The fine was made public this week by the Department of Health and Human Services’ Office for Civil Rights (OCR) and is the 10th HIPAA violation fine this year, and the 7th financial penalty to settle HIPAA violations to be announced in the past week.
The breach in question took place on April 10, 2014, when CHSPSC was attacked by a hacking group known as APT18. The attack in involved the use of compromised admin credentials which were obtained in a phishing attack. The hackers remotely accessed CHSPSC’s information systems via its virtual private network (VPN) solution. CHSPSC did not spot the breach and were made aware of the intrusion by the Federal Bureau of Investigation on April 18, 2014.
The systems accessed by the attackers contained the electronic protected health information of 6,121,158 individuals, and the PHI was exfiltrated by the hackers. The data had been shared with CHSPSC through 237 covered entities that used CHSPSC’s services. The stolen data included the following data elements: name, sex, date of birth, phone number, social security number, email, ethnicity, and emergency contact information.
OCR kicked off an investigation into the breach and found systemic noncompliance with the HIPAA Security Rule. Despite being notified by the FBI in April 2014 that its systems had been infiltrated, the hackers remained active in its systems for 4 months, finally being removed in August 2014. During that period of time, CHSPSC failed to prevent unauthorized access to ePHI, in violation of 45 C.F.R. §164.502(a).
The failure to react to a known security incident between April 18, 2014 and June 18, 2014 and address damaging effects of the security breach, document the breach, and its outcome, was in breach of 45 C.F.R.§164.308(a)(6)(ii).
OCR investigators found CHSPSC had not completed an accurate and thorough security risk analysis to identify risks and vulnerabilities to ePHI, in violation of 45 C.F.R. § 164.308(a)(1)(ii)(A).
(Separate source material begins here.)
First-principles data

At the r²SCAN level, Ca3Zn2Ga3 in Cmcm, No. 63 shows a σ_abs/V for a small spherical nanoparticle in water at λ = 400–700 nm of 20 μm²/μm³ and a σ_abs/V for a small spherical nanoparticle in water at λ = 700–1350 nm of 5.9 μm²/μm³.
According to r²SCAN, Rh2ZnSn in Fm-3m, No. 225 has a σ_abs/V for a small spherical nanoparticle in water at λ = 400–700 nm of 17 μm²/μm³ and a σ_abs/V for a small spherical nanoparticle in water at λ = 700–1350 nm of 7.7 μm²/μm³.
According to r²SCAN, Ba2ZnAl7 in P-4m2, No. 115 has a σ_abs/V for a small spherical nanoparticle in water at λ = 400–700 nm of 10 μm²/μm³ and a σ_abs/V for a small spherical nanoparticle in water at λ = 700–1350 nm of 5.1 μm²/μm³.
At the r²SCAN level, Co6Ge2C in P4/mmm, No. 123 shows a σ_abs/V for a small spherical nanoparticle in water at λ = 400–700 nm of 13 μm²/μm³ and a σ_abs/V for a small spherical nanoparticle in water at λ = 700–1350 nm of 4.4 μm²/μm³.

Technical policies and processes allowing access to information systems containing ePHI maintained by CHSPSC only by authorized individuals and software programs had not been put in place, in breach of 45 C.F.R. § 164.312(a).
Procedures had not been put in place to see to it that information system activity records such as logs and system security incident tracking reports were regularly reviewed, in breach of 45 C.F.R. § 164.308(a)(1)(ii)(D).
OCR Director Roger Severino said: “The health care industry is a known target for hackers and cyberthieves. The failure to implement the security protections required by the HIPAA Rules, especially after being notified by the FBI of a potential breach, is inexcusable.”
CHSPSC did not fight the imposition of the penalty and agreed to pay the financial penalty and adopt a corrective action plan covering all areas of noncompliance identified by OCR.